WEST ORANGE, NJ — The West Orange Board Education heard a presentation on the recent audit of the district’s special education program at its Dec. 4 meeting, and received praise for the program’s successes and recommendations as to how the district can improve.
The report was presented by Charlie Bryant and Patrick Keenoy, educational consultants from the firm Bryant, Gemza, Keenoy & Kozlik. According to Bryant and Keenoy, the firm examined the quality, efficiency and overall effectiveness of the programs and services available to students with disabilities in West Orange. They found that, by looking at the district’s code compliance, parent and staff satisfaction, and curriculum, West Orange’s special education program is in good shape.
“What we found is West Orange continues its tradition of having experienced and dedicated staff who take pride in their work,” Bryant said at the meeting. West Orange’s special education program ranked 76th in the state, which Bryant said is good, considering there are more than 500 school districts in New Jersey.
Keenoy said various factors that went into that ranking, saying that special education codes and regulations in the state are always changing.
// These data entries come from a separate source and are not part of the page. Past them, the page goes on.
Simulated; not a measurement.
{"formula": "Ge3N4", "space_group": "P6_3/m", "property": "point defect", "of": {"defect": "P on N's site", "site": ["N", "6h", 0.3306, 0.3028, 0.25]}, "method": {"name": "r²SCAN supercell at one k-point, searched from several starting structures in PBEsol, corrected for its size, and set against HSE06's band edges", "program": "VASP 6.6.1, with our DFT code for the band edges and the permittivity, and pydefect 0.10.1 for the correction", "known_error": "This sort of defect wasn't checked systematically, but donors' levels deeper than 0.1 eV were 0.4 eV from measured ones on average, and anion vacancies' 0.6 eV; formation energies were 0.5 eV off for Schottky and Frenkel pairs, nearly all in halides, and a like calculation of neutral oxygen vacancies was 0.8 eV off."}, "notes": ["The remaining notes are on the crystal's structure and ground state.", "The gap in r²SCAN is typically 20 to 30% too narrow, by our tests."], "caution": "Some of these results are doubtful; see the notes after them.", "values": {"host_band_gap_eV": 3.7, "stable_charges": [2, 1, 0], "transition_levels": [{"charges": "+2/+1", "above_valence_band_eV": 0.02, "below_conduction_band_eV": 3.68}, {"charges": "+1/0", "above_valence_band_eV": 1.03, "below_conduction_band_eV": 2.67}], "formation_energy_with_fermi_level_at_valence_band_top_eV": {"+2": 2.54, "+1": 2.56, "0": 3.6}, "formation_energy_with_fermi_level_in_mid_gap_eV": 3.6, "growth_for_these_energies": {"chemical_potentials_from_elements_at_0_K_eV": {"P": -0.65, "N": -0.29}, "in_equilibrium_with": ["elemental Ge", "solid P₃N₅ from the Materials Project"]}, "unpaired_electrons": {"+2": 0, "+1": 1, "0": 0}, "capture_of_a_carrier": {"charge_before": 1, "captures": "electron", "zero_phonon_line_eV": 2.67, "relaxation_energy_eV": 0.9, "mean_phonon_energy_meV": 50, "huang_rhys_factor": 18.2, "classical_barrier_to_nonradiative_capture_eV": 0.86, "emission_peak_if_radiative_eV": 1.77, "emission_width_at_300_K_eV": 0.58}}, "structure": {"cell": {"a": 8.044, "c": 3.08}, "sites": [["Ge", "6h", 0.1714, 0.4063, 0.25], ["N", "2c", "1/3", "2/3", 0.25], ["N", "6h", 0.3306, 0.3028, 0.25]], "relaxed_in": "r²SCAN", "starting_structure": "a calculated one from the Materials Project"}, "ground_state": {"method": "r²SCAN", "program": "our DFT code", "energy_above_hull_meV_per_atom": 0, "magnetic_order": "none"}, "notes_on_the_results": {"notes": ["Charges from +2 to −2 were calculated, in a supercell of 84 atoms whose images lie 10.1 Å apart. There, at one mean-value k-point, away from Γ, VASP relaxed 15 defect structures with PBEsol, and then, with r²SCAN, the best at each charge that the defect held. A relaxation stops, often at its first step in the second functional, once it is predicted to gain under 4 meV more in the first or 8 meV in the second, and that gain is counted. One that runs out of steps may have up to 50 meV left. The size correction (after Kumagai and Oba) uses a static permittivity of 9.2 to 9.4 by axis. Of two sites it is on the one that is lowest at a charge of 0, by 0.13 eV in PBEsol. Its other charges were started only there, and on another site its levels may differ.", "Aligned by the mean electrostatic potential, HSE06's valence-band top lies 0.63 eV below r²SCAN's, and its conduction-band bottom 0.33 eV above r²SCAN's, whose gap is 2.74 eV with the supercell's settings. Unless it is said below, a deep level stays put while those edges move, so its depth changes by that edge's shift.", "At a charge of 0, it has 3 Ge at 2.15 to 2.20 Å, where N had 3 Ge at 1.84 Å, and lies 0.5 Å off the site. At a charge of +1, with one unpaired electron and 60% of the atoms' spin on one P, it has 3 Ge at 2.18 to 2.37 Å, where N had 3 Ge at 1.84 Å, and lies 0.3 Å off the site, and one Ge atom has moved 0.8 Å away from the defect's site. At a charge of +2, it has 3 Ge at 2.21 to 2.44 Å, where N had 3 Ge at 1.84 Å, and lies 0.4 Å off the site, and one Ge atom has moved 0.8 Å away from the defect's site.", "By these energies the crystal can't form from N₂ at 1000 K and 1 bar (−1.03 eV for N), so the growth that needs the least of that gas is taken, whether or not it is the best.", "At a charge of +1 the defect can capture an electron from the conduction-band bottom, which frees 2.67 eV. The atoms then move, by 4.7 amu^½ Å in mass-weighted distance, and give 0.90 eV to phonons, so the emission peaks at 1.77 eV. Of that relaxation, 0.20 eV is the correction for the cell's size, mostly for the ions' polarisation beyond it. The motion and its forces are only those within the cell. By the forces that set off that motion, the phonons' mean energy is 50 meV, and so the Huang–Rhys factor is 18. That makes the band 0.50 eV wide at half its height in the cold, and 0.58 eV at 300 K. The two states' parabolas cross 0.86 eV up, which is the classical barrier to capture without light. Any error in HSE06's gap passes into these energies. Stiff modes rule the phonons' mean energy, so the Huang–Rhys factor is a lower bound. In our tests in GaN, this method's emission peaks were 0.15 to 0.9 eV too low.", "That near the valence-band top, and at so high a charge, (+2/+1) may not lie in the gap at all, given the error of the correction for the cell's size.", "The level (+2/+1) lies inside r²SCAN's own valence band, and would leave the gap if it moved with that edge to HSE06's. By this method, the last hole at a charge of +2 is bound hardly more deeply, if at all, than one that traps itself in the perfect crystal, which gains 0.29 eV with its self-interaction avoided. So it may belong or pass to the host, and that charge may not be stable. An electron that might trap itself beside it wasn't sought. Only the nearest neighbours are listed, so longer bonds may be left out. HSE06 often makes so wide a gap too narrow, by a few tenths of an eV or, in the widest, by over 2 eV, so levels may lie further from one edge or both than is given, and one just inside the true gap may be missed. The edges' error also passes into the formation energies of charged states, and of those with a shallow or localised carrier."]}, "run_times": {"this_property": ["Our DFT code, r²SCAN single point (14 atoms, 72 k-points): 7 s on 4 vCPUs (AMD EPYC).", "Our DFT code, HSE06 single point (14 atoms, 72 k-points): 19 s on 16 vCPUs (AMD EPYC).", "Our DFT code, r²SCAN single point with band energies (14 atoms, 160 k-points, bands at 4 k-points): 11 s on 4 vCPUs (AMD EPYC).", "Our DFT code, r²SCAN DFPT Γ-point phonons, permittivity and Born charges with their ground state (14 atoms, 144 k-points, further k-points of its own for the field's response): 40 s on 16 vCPUs (AMD EPYC).", "pydefect, finite-size charge corrections, 16 runs: 2 to 3 s each on 4 vCPUs (AMD EPYC), summing to 40 s.", "Its runs, timed or not, include those on the perfect crystal, and any on an element, but not those behind its hull of competing phases."]}}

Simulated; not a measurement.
{"formula": "Na2AgPaBr8", "space_group": "P2/m", "property": "refractive index and optical absorption", "method": {"name": "r²SCAN+rVV10 by independent particles, moved to HSE06's gap, without excitons, local fields, phonons or spin–orbit coupling", "program": "dft", "known_error": "In our tests on 54 crystals with direct gaps over 1.2 eV, it missed the refractive index measured below the gap by 3% on average, while Abbe numbers were about a quarter too high, and absorption near the edge was often only half the measured."}, "notes": ["The onsets share the error of HSE06's gap. In our three tests on gaps that end in an empty f level, HSE06 without spin–orbit coupling lay 0 to 1.1 eV above the measured optical gap.", "Coordinates of k are in the reciprocal axes of the conventional cell.", "The remaining notes are on the crystal's structure and ground state.", "Few compounds of Pa have been made, so a missing competing phase is likelier than usual.", "Where empty 5f levels set the gap, that in r²SCAN+rVV10 can be far narrower than a hybrid functional's, and we haven't tested it against measurement.", "With spin–orbit coupling a gap in r²SCAN+rVV10 is usually too narrow, so it needn't be nearer the real one than the gap without."], "caution": "Some of these results are doubtful; see the notes after them.", "values": {"refractive_index_at_long_wavelengths": 1.91, "electronic_permittivity": 3.66, "refractive_index_at_589_nm": 2.04, "refractive_index_at_589_nm_by_polarisation": {"at 37° from a": 1.94, "at 41° from c": 2.0, "along b": 2.18}, "birefringence_at_long_wavelengths": 0.101, "birefringence_at_589_nm": 0.232, "abbe_number": null, "onset_of_direct_absorption_at_1_per_μm_eV": 2.31, "onset_above_band_gap_eV": 0.29, "onset_of_direct_absorption_at_10_per_μm_eV": 3.27, "direct_absorption_at_589_nm_per_μm": 0.046, "efficiency_of_an_ideal_solar_cell_0.5_μm_thick_by_direct_absorption_percent": 13.7}, "structure": {"cell": {"a": 6.398, "b": 8.836, "c": 6.783, "beta": 94.01}, "sites": [["Na", "2i", 0, 0.225, 0], ["Ag", "1g", 0.5, 0, 0.5], ["Pa", "1h", 0.5, 0.5, 0.5], ["Br", "2m", 0.2509, 0, 0.1884], ["Br", "2n", 0.2438, 0.5, 0.1609], ["Br", "4o", 0.2635, 0.282, 0.6532]], "relaxed_in": "r²SCAN+rVV10", "starting_structure": "a calculated one from the Alexandria database"}, "ground_state": {"method": "r²SCAN+rVV10", "program": "dft", "energy_above_hull_meV_per_atom": 56, "magnetic_order": "none"}, "notes_on_the_results": {"notes": ["Every transition is moved up by 1.19 eV, which makes the least direct gap 2.03 eV, as in HSE06. That is also its band gap, to within 0.02 eV.", "The transition across r²SCAN+rVV10's least direct gap, at the zone-boundary point k = (0.5, 0.5, 0), is forbidden or nearly so: its Kane energy 2|p|²/m is under 0.01 eV. No transition at that point up to 3.0 eV higher has a mean Kane energy of 1 eV.", "Some polarisation reaches 1 per μm at 2.30 eV, and each has done so by 2.71 eV. But they don't all reach it at once until 3.11 eV.", "Up to 9 eV, the mean ε₂, smoothed by 0.1 eV, has 5 peaks, of which the lowest in energy and the most prominent are 0.69 at 2.5 eV, 2.0 at 4.0 eV, 1.6 at 4.8 eV and 4.9 at 6.7 eV.", "Light of 589 nm lies above the direct gap, so the index there is the real part of a complex one, which we haven't tested and which can change fast with the wavelength. The mean index rises by 0.0061 from 656 to 486 nm, for an Abbe number of 172.1, which doesn't count, since the crystal absorbs at or near those wavelengths.", "Sunlight (AM1.5G) offers 14.2 mA/cm² above the band gap of 2.02 eV, of which a film 500 nm thick on a mirror, with no reflection at its front, absorbs 8.7. With only the radiative loss of a perfect absorber with that gap, a film's efficiency would be 13.7%. That is as uncertain as the absorption near the edge.", "The shift exceeds the gap that it corrects, so the strength of the absorption near the edge is uncertain. If p, d or f levels of Pa form a band edge, spin–orbit coupling mixes them, which can brighten a weak or forbidden transition, though not one that parity forbids, and can shrink the spread between polarisations. r²SCAN+rVV10 misplaces the f levels of Pa, so the transitions from or to them are unreliable.", "Spin–orbit coupling, which is left out, narrows the least direct gap by 0.18 eV, and may move the onsets by as much. The absorption at 589 nm could then be much stronger."]}, "run_times": {"this_property": ["HSE06 single point with band energies (12 atoms, 45 k-points, bands at 7 k-points): 4.1 min on 16 vCPUs (Intel Xeon).", "r²SCAN+rVV10 single point with independent-particle optics (12 atoms, 96 k-points, 48-point k-mesh for the optics, 132 bands, k·p interpolation between the k-points): 23 s on 16 vCPUs (Intel Xeon).", "r²SCAN+rVV10 single point with independent-particle optics (12 atoms, 96 k-points, 1 k-point for the optics, 32 empty bands): 33 s on 16 vCPUs (Intel Xeon).", "Together these used 80 vCPU-minutes."]}}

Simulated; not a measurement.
{"formula": "LaBi7Ti6O24", "space_group": "P1", "property": "orbital make-up of the electronic states", "method": {"name": "r²SCAN, with Löwdin's projections of the states", "program": "our DFT code", "known_error": "In our tests on 61 crystals, our DFT code and VASP agreed within 0.05 eV on a centre and 1 point on a share nine times in ten, but another choice of orbitals often changes a share by 10 to 60% of itself, and typically moves a centre by 0.1 eV, or by 0.3 for an early metal's d and 0.7 for a metal's p."}, "notes": ["Our DFT code projects the states on free atoms' orbitals, made orthogonal by Löwdin's method, and our own script averages over energy, so counts and shares are approximate.", "A shell's centre is the mean energy of the middle 80% of its filled states, over all its element's atoms, and its marks are the means around their 10% and 90% points. Its count includes its share of the bonds, so a formally empty shell has one too.", "What a shell has below the lowest energy that is counted, as in the 2s bands of N, O and F, is left out, so its count can be short.", "Energies are from the valence-band top, and states are counted down to −12 eV, or −17 for Bi 6s. A shell may have gaps between its marks, so its centre is a mean and needn't be a level. Weight in a distant band can pull a mark far out, and the centre too.", "The shares of the highest filled and the lowest empty state are means over any states that are degenerate with them. Those within 0.3 eV can differ, since a flatter band nearby can outweigh that state.", "The rest of the states lies in shells that aren't named, such as most elements' outer s, or in no orbital, as between the atoms. Most metals' empty p shells aren't projected on, so their neighbours' counts and shares take in part of that weight.", "The d shell of La is wide enough to take in part of the neighbours' states, so its weight in the filled states can be too high.", "The f shell of La is empty in the free atom, so its count is mixed in from other states, and its weight in the filled states depends much on the projection.", "These states are calculated without spin–orbit coupling, which would split Bi 6p.", "The remaining notes are on the crystal's structure and ground state.", "With spin–orbit coupling a gap in r²SCAN is usually too narrow, so it needn't be nearer the real one than the gap without."], "caution": "The crystal's structure or ground state is in some doubt; see the notes after the results.", "structure": {"cell": {"a": 5.417, "b": 5.445, "c": 16.851, "alpha": 99.24, "beta": 89.93, "gamma": 90.15}, "sites": [["La", "1a", 0.0083, 0.0007, -0.0017], ["Bi", "1a", 0.0077, 0.8349, 0.7378], ["Bi", "1a", 0.025, 0.094, 0.2939], ["Bi", "1a", 0.4793, 0.5922, 0.2934], ["Bi", "1a", 0.5151, 0.4796, 0.0092], ["Bi", "1a", 0.4967, 0.3342, 0.7378], ["Bi", "1a", 0.5237, 0.1736, 0.4474], ["Bi", "1a", 0.9812, 0.6749, 0.447], ["Ti", "1a", 0.0063, 0.587, 0.1283], ["Ti", "1a", -0.0011, 0.3226, 0.6149], ["Ti", "1a", 0.501, 0.9481, 0.8731], ["Ti", "1a", 0.5021, 0.822, 0.6148], ["Ti", "1a", 0.503, 0.0757, 0.1291], ["Ti", "1a", 0.996, 0.4497, 0.8741], ["O", "1a", 0.0608, 0.4408, 0.7574], ["O", "1a", 0.0596, 0.6429, 0.2334], ["O", "1a", 0.2132, 0.6294, 0.6267], ["O", "1a", 0.2099, 0.2, 0.889], ["O", "1a", 0.2328, 0.3116, 0.0946], ["O", "1a", 0.2757, 0.7113, 0.8923], ["O", "1a", 0.2417, 0.4102, 0.3717], ["O", "1a", 0.2707, 0.8109, 0.0952], ["O", "1a", 0.2614, 0.9097, 0.3716], ["O", "1a", 0.2833, 0.128, 0.6276], ["O", "1a", 0.4359, 0.9337, 0.757], ["O", "1a", 0.4457, 0.1456, 0.2342], ["O", "1a", 0.5546, 0.7784, 0.5108], ["O", "1a", 0.5571, 0.0591, 0.9888], ["O", "1a", 0.7192, 0.37, 0.1164], ["O", "1a", 0.7323, 0.59, 0.65], ["O", "1a", 0.7064, 0.2611, 0.8577], ["O", "1a", 0.7912, 0.7663, 0.8622], ["O", "1a", 0.7417, 0.4103, 0.3713], ["O", "1a", 0.7624, 0.9103, 0.3715], ["O", "1a", 0.7641, 0.0916, 0.6506], ["O", "1a", 0.78, 0.8678, 0.1191], ["O", "1a", 0.9341, 0.5312, 0.9893], ["O", "1a", 0.9466, 0.2756, 0.5108]], "relaxed_in": "r²SCAN", "starting_structure": "a calculated one from the Materials Project"}, "values": {"filled_shells": {"La 5d": {"electrons_per_atom": 1.1, "centre_eV": -2.97, "lower_mark_eV": -4.6, "upper_mark_eV": -1.2}, "La 4f": {"electrons_per_atom": 0.2, "centre_eV": -1.9, "lower_mark_eV": -4.0, "upper_mark_eV": -0.7}, "Bi 6s": {"electrons_per_atom": 1.8, "centre_eV": -8.1, "lower_mark_eV": -9.9, "upper_mark_eV": -1.0}, "Bi 6p": {"electrons_per_atom": 1.3, "centre_eV": -3.64, "lower_mark_eV": -5.0, "upper_mark_eV": -1.4}, "Ti 3d": {"electrons_per_atom": 2.0, "centre_eV": -3.19, "lower_mark_eV": -4.7, "upper_mark_eV": -1.4}, "O 2p": {"electrons_per_atom": 4.9, "centre_eV": -2.47, "lower_mark_eV": -4.6, "upper_mark_eV": -0.8}}, "shares_within_0.3_eV_of_the_valence_band_top_percent": {"O 2p": 82, "Bi 6s": 11, "Ti 3d": 2, "Bi 6p": 2, "the rest": 2}, "shares_within_0.3_eV_of_the_conduction_band_bottom_percent": {"Ti 3d": 91, "O 2p": 6, "Bi 6p": 2, "the rest": 1}, "shares_of_the_highest_filled_state_percent": {"O 2p": 75, "Bi 6s": 19, "Bi 6p": 3, "Ti 3d": 1, "the rest": 2}, "shares_of_the_lowest_empty_state_percent": {"Ti 3d": 94, "O 2p": 3, "Bi 6p": 1, "the rest": 1}}, "ground_state": {"method": "r²SCAN", "program": "our DFT code", "energy_above_hull_meV_per_atom": 0, "magnetic_order": "none"}, "notes_on_the_results": {"notes": ["The remaining notes are on the crystal's structure and ground state.", "The ground state's band edges weren't searched for again with spin–orbit coupling, so its gap with that may be too wide.", "Without spin–orbit coupling, a wide gap in r²SCAN of an oxide of Bi is typically within about 10% of the measured edge of absorption."]}, "run_times": {"this_property": ["Our DFT code, r²SCAN single point with density of states (38 atoms, 75 k-points, 440-point k-mesh for the density of states): 7.8 min on 16 vCPUs (AMD EPYC)."]}}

They included the district’s reconfiguration of the Language-Learning Disabilities program, now housed at Kelly Elementary School, and the district’s reading programs.
“As most of you probably know, reading is the most important issue for special education students,” Keenoy said. “That’s usually the reason that most of them are referred.”
Keenoy said at the meeting that West Orange is spending slightly more money on the special education program than average, because the staff to aide ratio is 1 to 1, which is high.
“Spending is a little higher than most, and in general it seems to be mostly with non-instructional staff,” he said. “Which is the difference between direct and support staff.”
While he admitted that more staff is always needed in special education programs across the state, Keenoy said that more professional development is the best way to allocate teachers and aides to where they need to be in order to maximize the number of students reached. More one-on-one instruction is more effective than having one teacher and more than one aide, he said.
“You do a lot of professional development already,” Keenoy said. “However, targeted professional development would probably be your most valuable way of improving. Professional development makes the staff you do have more efficient, and you probably don’t need more for the pieces you have.”
Keenoy described the professional development needed as a “larger toolbox” for teachers, saying that when a teacher has more skills, that teacher can then provide more direct instruction, thus making aides available to be in other places.
BOE member Laura Lab agreed with Keenoy and Bryant’s assessment of needing more professional development to better prepare teachers for working with students. She also would like to see general education teachers receive more training as well.
“I hope, moving forward, that the district does provide that professional development, to general education teachers as well,” Lab said at the meeting. “Because, usually if a child is in general education and they’re not doing well, the teacher is the first (to notice). Maybe it’s special education that they need, maybe it’s other support.”
Keenoy lauded the district for the number of special education programs and services it offers to students in West Orange.
“You’re one of the leaders in terms of having more programs within the district,” he said. “More districts are starting to look into that, but you started quite early.”